The answer, again, lies at the intersection of offline and online shopping. Retailers need to bring the benefits of offline shopping—such as using a fitting room to guarantee that clothes will fit or talking to a sales rep to understand the merits and drawbacks of specific product models—to the online experience.

In short, the more personalized information consumers can get about an online purchase, the higher the conversion rates. One easy way of doing this is through social proof: getting the validation of friends and family. In China, for example, you can put several items into your online shopping cart and send a link of those items to your friends so that they can leave comments. Other tools for more personalized shopping, such as augmented reality dressing rooms or body-scan technology, can also help instill confidence in a purchase. 

In the offline world, many shoppers feel an obligation to make a purchase if they’ve been successfully helped by a human sales representative. Through technology, this interaction can be replicated online. Increasingly, retailers today are training online sales reps to answer questions and provide relevant information to shoppers, whether in private group chats or customer chat portals. 

Live-shopping is another promising way to convert interested shoppers. Through video, shoppers can see a product in action, get tutorials on how to use certain products, or participate in giveaways. These are all behaviors that can increase a shopper’s confidence in their purchase. 

Live-shopping also increases FOMO. If there’s only one Birkin bag or limited-edition Pokemon card available for purchase, once it’s sold, it’s gone. And seeing like-minded shoppers purchase a product reinforces a sense of trust, desirability, and community—ultimately helping convert a shopping cart into a purchase.

Phase 3: Returns and Resale

The third step in the modern-day ecommerce experience is ensuring that a sale that was spurred by improved discovery remains a sale and doesn’t become a return. Excess inventory costs companies hundreds of millions of dollars a year and negatively impacts the environment. For retailers, the easiest way to combat this issue is to use new consumer technologies that help shoppers get the product variety and information they want.

By improving product discovery and conversion, retailers can surface more relevant products to shoppers, who can then make more informed decisions and feel more confident in their purchases. By giving consumers access to the right information, return rates will drop.

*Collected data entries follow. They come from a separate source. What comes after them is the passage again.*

Simulation summary

Calculations on HfMoN2 (hafnium molybdenum nitride) in P3m1, #156 with WC yield a density of states within about 0.4 eV of the Fermi level of 0.393 states/eV per atom.
With rVV10, we obtain for Si2C3 in R3m a lattice constant a of 2.817 Å, a lattice constant c of 45.17 Å, a density of 2.959 g/cm³ and a mean distance to the nearest neighbour of 1.747 Å.
With PET-OMAD-S (machine-learned potential), we obtain for SnSi5C6 in Cm, #8 a bulk modulus of 196 GPa.
With PBEsol+D3(BJ), we obtain for Cs2AuPBr6 in P4/mmm, #123 (using the Cs2AuPI6 cell parameters) (remark: doubtful: the k-mesh, or the interpolation on it, may be too coarse) a density of states within about 0.2 eV of the Fermi level of 0.189 states/eV per atom.
With optB88-vdW, we obtain for TaWMo3P5 (tantalum tungsten molybdenum phosphide) in P3m1, #156 a density of states within about 0.2 eV of the Fermi level of 0.393 states/eV per atom.
With DFT-r2SCAN, we obtain for Sn2GeSiO8 in Cmm2 a lowest optical phonon at the zone centre (negative if imaginary) of 147.3 cm⁻¹.
Calculations on anti-CdI2-type Ti2O in P-3m1, #164 (-4.5% (0001) biaxial strain) with SCAN yield a density of states within about 0.2 eV of the Fermi level of 0.374 states/eV per atom and a mean Fermi velocity of 3.841 10⁵ m/s.
Calculations on BaFe2PbO6 (barium iron lead oxide) in P4/mmm, #123 (-2.4% (001) biaxial strain) with DFT-PBEsol yield a strain normal to the (001) plane of 2.181 %.
With DFT-PBE, we obtain for Ni3Au2Cd3 in Pmmm (-0.8% biaxial strain in the (001) plane) a density of states within about 0.2 eV of the Fermi level of 0.422 states/eV per atom, an energy relative to the unstrained cell of 0.983 meV/atom and a mean in-plane stress, positive in tension of -1.147 GPa.
Calculations on B5P3As2 in R3m, #160 (-1.5% strain applied along the [0001] axis) with DFT-PBEsol yield an energy relative to the unstrained cell of 3.404 meV/atom and a uniaxial stress, positive in tension of -5.832 GPa.
With rSCAN, we obtain for intermetallic Pt2AuCuAl12 in P3m1, #156 (20 GPa) a density of states within about 0.4 eV of the Fermi level of 0.298 states/eV per atom.
Calculations on ordered Hf0.5Ti0.5O2 in Pmmm, #47 with rSCAN yield a calculated band gap of 2.26 eV. When Hf0.5Ti0.5O2 (orthorhombic, Pbcn) is measured, the optical gap is 3.42 eV (nanostructure, nanocrystalline sputtered film, allowed indirect transition, optical transmission).
With MACE-MPA-0 (machine-learned potential), we obtain for SrCaTa2O6 in I-42m (+3% biaxial strain in the (110) plane, other dimensions held) an energy relative to the unstrained cell of 30.19 meV/atom and a mean in-plane stress, positive in tension of 11.35 GPa.
With DFT-PBEsol, we obtain for a 2D form of WReS3Se a mean distance to the nearest neighbour of 2.404 Å, a height between the outermost atoms of 3.448 Å, a lattice constant a of 3.131 Å, a lattice constant b of 5.474 Å and a mean distance from the Re site to its 6 nearest neighbours of 2.412 Å.
With DFT-r2SCAN, we obtain for ordered CdS0.5Se0.5 in R3m, #160 a density of 5.148 g/cm³, a mean distance to the nearest neighbour of 2.574 Å, a lattice constant a of 4.247 Å, a lattice constant c of 41.62 Å and a mean distance from the Cd site to its 4 nearest neighbours of 2.602 Å.
Calculations on Sr2ZrTiO6 in Amm2 with DFT (LDA) (remark: doubtful: it includes the strain energy of another functional's geometry) yield an energy of formation of -3.69 eV per atom.
Calculations on SbB3N4 in Imm2, #44 with r²SCAN+D3(BJ) yield a calculated band gap of 0.00 eV.
Calculations on Mg2SnGeO6 in R3, #146 with DFT-PBE yield a hole mass (harmonic mean over directions) of 2.005 m_e.
Calculations on AlB2-type MgB2 in P6/mmm (at 6 GPa) with PW91 yield a density of states within about 0.2 eV of the Fermi level of 0.230 states/eV per atom, a mean Fermi velocity of 8.402 10⁵ m/s, a Drude plasma energy (mean over directions) of 7.159 eV, a Drude plasma energy (in the basal plane) of 7.233 eV, a Drude plasma energy (along c) of 7.010 eV and a resistivity times mean free path, ρλ (mean over directions) of 8.852 10⁻¹⁶ Ω m². In the lab, MgB2 (P6/mmm) shows a plasma energy of 6.3 eV (roughly, along c, from the spectral weight below 1.7 eV, at room temperature, by ellipsometry and reflectivity, on a single crystal). In the lab, MgB2 (P6/mmm) at ambient pressure shows a plasma energy of 6.3 eV (in the basal plane, 295 K, ellipsometry and reflectivity).
Calculations on Cs4Sn3S3 (cesium tin sulfide) in Fmm2, #42 with DFT-PBEsol yield a calculated band gap of 0.00 eV.
Calculations on a 2D form of Zr2As2ClBr with DFT (LDA) (remark: doubtful) yield an electron affinity of 3.97 eV.
Calculations on ScB3N4 in Imm2, #44 (3 GPa) with GFN1-xTB (tight binding) (remark: doubtful: it relaxed to a cell whose proportions differ from the given one's by over 8%) yield a volume of 8.3 Å³ per atom.
Calculations on SnHgSeTe in Pm with DFT-PBEsol yield a density of 8.099 g/cm³, a mean distance to the nearest neighbour of 2.886 Å, a lattice constant a of 4.154 Å, a lattice constant b of 4.148 Å, a lattice constant c of 6.257 Å and a β of the conventional cell of 90.64 °.
Calculations on PbZrO3 (lead zirconium oxide) in P4mm, #99 (-2.25% biaxial strain in (001), no Poisson relaxation) with DFT-PBE yield a mean distance to the nearest neighbour of 2.129 Å, a shortest distance from O to its first shell of neighbours of 1.974 Å and a longest distance from O to its first shell of neighbours of 2.069 Å.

As a result, consumers will be less likely to engage in wasteful behavior, such as buying 10 jackets, only to return nine of them and keep the one that fits the best.

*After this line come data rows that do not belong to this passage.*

First-principles data

r²SCAN+D3(BJ) run on CdPbBr2I2 in C2/m, two-dimensional (2D) nanosheet, number of layers: 3 (remark: doubtful) finished: electron effective mass m* = 1.39 mₑ
r2SCAN run on Al5AsP3Sb in Cm (remark: doubtful) finished: electron effective mass m* = 0.32 mₑ
PBEsol run on Al3Ga2PSb3As in C2 (remark: doubtful: it relaxed to a cell whose proportions differ from the given one's by over 8%) finished: electron effective mass m* = 0.08 mₑ
LDA run on AgCuSc2O4 in C2/m finished: electron effective mass m* = 0.65 mₑ
HLE16 run on HfSi2C3 in Imm2 finished: electron effective mass m* = 0.40 mₑ
r²SCAN+rVV10 run on CrInO3 in R-3 finished: electron effective mass m* = 0.35 mₑ
rVV10 run on SiP in R3m, two-dimensional (2D) nanosheet, number of layers: 2 finished: electron effective mass m* = 0.26 mₑ
mTASK run on NbSeSI2 in P-1 finished: electron effective mass m* = 1.44 mₑ
r2SCAN run on Bi2Cs4O5 in Cm (remark: doubtful: two programs disagree under PBEsol) finished: electron effective mass m* = 1.26 mₑ
r2SCAN run on Ga5As3Se3 in Pmm2 finished: electron effective mass m* = 0.11 mₑ
r2SCAN run on SnMg4TeSe4 in Cm finished: electron effective mass m* = 0.88 mₑ
rev-vdW-DF2 run on ZrP2O6F2 in P-3m1 (remark: doubtful) finished: electron effective mass m* = 1.07 mₑ
PBEsol run on MgZn2O3 in Fmmm (remark: doubtful: it relaxed to a cell whose proportions differ from the given one's by over 8%) finished: electron effective mass m* = 0.23 mₑ
AM05 run on CuLaMgAsP in Cm (remark: doubtful) finished: electron effective mass m* = 0.48 mₑ
r2SCAN run on TaCu3SSe3 in R3m finished: electron effective mass m* = 1.09 mₑ
r2SCAN run on LaHCl2 in Cmcm finished: electron effective mass m* = 2.34 mₑ
r2SCAN run on BeSiP2 in Pmn21 finished: electron effective mass m* = 0.34 mₑ
PBEsol run on BiAsTe3 in P21/m finished: electron effective mass m* = 0.16 mₑ
LDA run on HfTeSe4 in C2/m, sheet, 3 layers finished: electron effective mass m* = 0.12 mₑ
r2SCAN run on Au2ScLuBa2Te6 in C2/m finished: electron effective mass m* = 0.91 mₑ
MGGAC run on LaH2I in R-3m finished: electron effective mass m* = 1.85 mₑ
r2SCAN run on Li9Sb2As in Immm finished: electron effective mass m* = 0.37 mₑ
HSE03 run on Mg2Cd3S4Se in Imm2 finished: electron effective mass m* = 0.20 mₑ
r2SCAN run on SnAlO3 in P-31m finished: electron effective mass m* = 0.35 mₑ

Additionally, more brands are introducing AI powered software into their purchasing decisions, which factors in real-time data such as sales, sell-through, and conversion. Such software can help retailers better predict returns and manage the excess inventory in their warehouses. 

Largely driven by sustainably-minded gen Z shoppers, companies like Target, Lululemon, Gucci, and Rent the Runway are also adopting tech-enabled resale programs and beefing up their focus on secondhand shoppers. And there are multiple startups powering various types of resale marketplaces, which match individuals, liquidation centers, or donation centers with resellers who can offload excess inventory (often for a cut of the profit).

Across all three phases of modern ecommerce, these companies are using technology to personalize the online shopping experience, make the process more interactive, and increase the conviction in a purchase before and after buying. By combining the browsing experience of offline shopping with the ease and engagement of online shopping, these companies are attempting to create a virtuous cycle of product discovery.